-- EXERCISE --
Repeat the lines from the line with "EAM (force field)" to the line with "[010] uniaxial strain" in the listing below, keeping both end lines and adding nothing.

-- THE DATA --
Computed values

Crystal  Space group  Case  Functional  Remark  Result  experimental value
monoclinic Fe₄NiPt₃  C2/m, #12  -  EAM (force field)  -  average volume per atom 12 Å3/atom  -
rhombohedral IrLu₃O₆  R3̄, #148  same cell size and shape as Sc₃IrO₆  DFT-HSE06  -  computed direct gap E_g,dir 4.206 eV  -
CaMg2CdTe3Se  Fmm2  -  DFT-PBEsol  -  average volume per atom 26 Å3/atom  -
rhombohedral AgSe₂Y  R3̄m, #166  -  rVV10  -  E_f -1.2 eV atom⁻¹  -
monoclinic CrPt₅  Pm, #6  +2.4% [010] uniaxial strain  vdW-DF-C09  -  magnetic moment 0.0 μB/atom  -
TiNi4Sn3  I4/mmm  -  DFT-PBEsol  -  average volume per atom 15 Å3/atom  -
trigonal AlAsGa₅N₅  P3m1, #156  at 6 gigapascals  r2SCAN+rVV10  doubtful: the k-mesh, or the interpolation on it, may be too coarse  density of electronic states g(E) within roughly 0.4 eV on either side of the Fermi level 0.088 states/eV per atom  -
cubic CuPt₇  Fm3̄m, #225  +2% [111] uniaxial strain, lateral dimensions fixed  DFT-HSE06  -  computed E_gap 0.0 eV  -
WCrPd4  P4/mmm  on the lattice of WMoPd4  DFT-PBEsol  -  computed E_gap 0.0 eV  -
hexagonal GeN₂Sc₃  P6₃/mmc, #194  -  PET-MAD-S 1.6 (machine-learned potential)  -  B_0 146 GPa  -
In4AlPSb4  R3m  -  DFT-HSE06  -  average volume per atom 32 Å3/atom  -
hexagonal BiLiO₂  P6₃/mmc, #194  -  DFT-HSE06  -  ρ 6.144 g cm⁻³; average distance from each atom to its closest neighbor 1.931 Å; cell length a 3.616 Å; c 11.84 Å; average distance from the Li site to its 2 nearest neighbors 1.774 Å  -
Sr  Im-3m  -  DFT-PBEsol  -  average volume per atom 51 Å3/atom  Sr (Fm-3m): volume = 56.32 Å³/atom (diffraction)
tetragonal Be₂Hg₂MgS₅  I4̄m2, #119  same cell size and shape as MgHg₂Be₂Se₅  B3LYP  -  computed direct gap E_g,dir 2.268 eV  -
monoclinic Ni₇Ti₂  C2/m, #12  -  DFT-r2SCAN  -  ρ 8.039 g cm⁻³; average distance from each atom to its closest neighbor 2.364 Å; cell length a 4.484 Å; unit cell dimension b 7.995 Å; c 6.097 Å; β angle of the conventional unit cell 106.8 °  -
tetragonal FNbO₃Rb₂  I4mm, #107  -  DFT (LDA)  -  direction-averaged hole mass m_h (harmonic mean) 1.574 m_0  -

* * *

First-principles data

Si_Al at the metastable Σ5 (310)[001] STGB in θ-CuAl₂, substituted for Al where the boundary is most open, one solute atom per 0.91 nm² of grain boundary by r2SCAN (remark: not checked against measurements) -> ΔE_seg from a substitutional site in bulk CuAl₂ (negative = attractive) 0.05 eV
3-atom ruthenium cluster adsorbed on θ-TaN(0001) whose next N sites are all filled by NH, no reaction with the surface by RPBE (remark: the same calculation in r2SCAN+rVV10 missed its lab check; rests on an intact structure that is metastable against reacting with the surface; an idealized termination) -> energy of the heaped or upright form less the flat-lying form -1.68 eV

-- EXPECTED ANSWER --
monoclinic Fe₄NiPt₃  C2/m, #12  -  EAM (force field)  -  average volume per atom 12 Å3/atom  -
rhombohedral IrLu₃O₆  R3̄, #148  same cell size and shape as Sc₃IrO₆  DFT-HSE06  -  computed direct gap E_g,dir 4.206 eV  -
CaMg2CdTe3Se  Fmm2  -  DFT-PBEsol  -  average volume per atom 26 Å3/atom  -
rhombohedral AgSe₂Y  R3̄m, #166  -  rVV10  -  E_f -1.2 eV atom⁻¹  -
monoclinic CrPt₅  Pm, #6  +2.4% [010] uniaxial strain  vdW-DF-C09  -  magnetic moment 0.0 μB/atom  -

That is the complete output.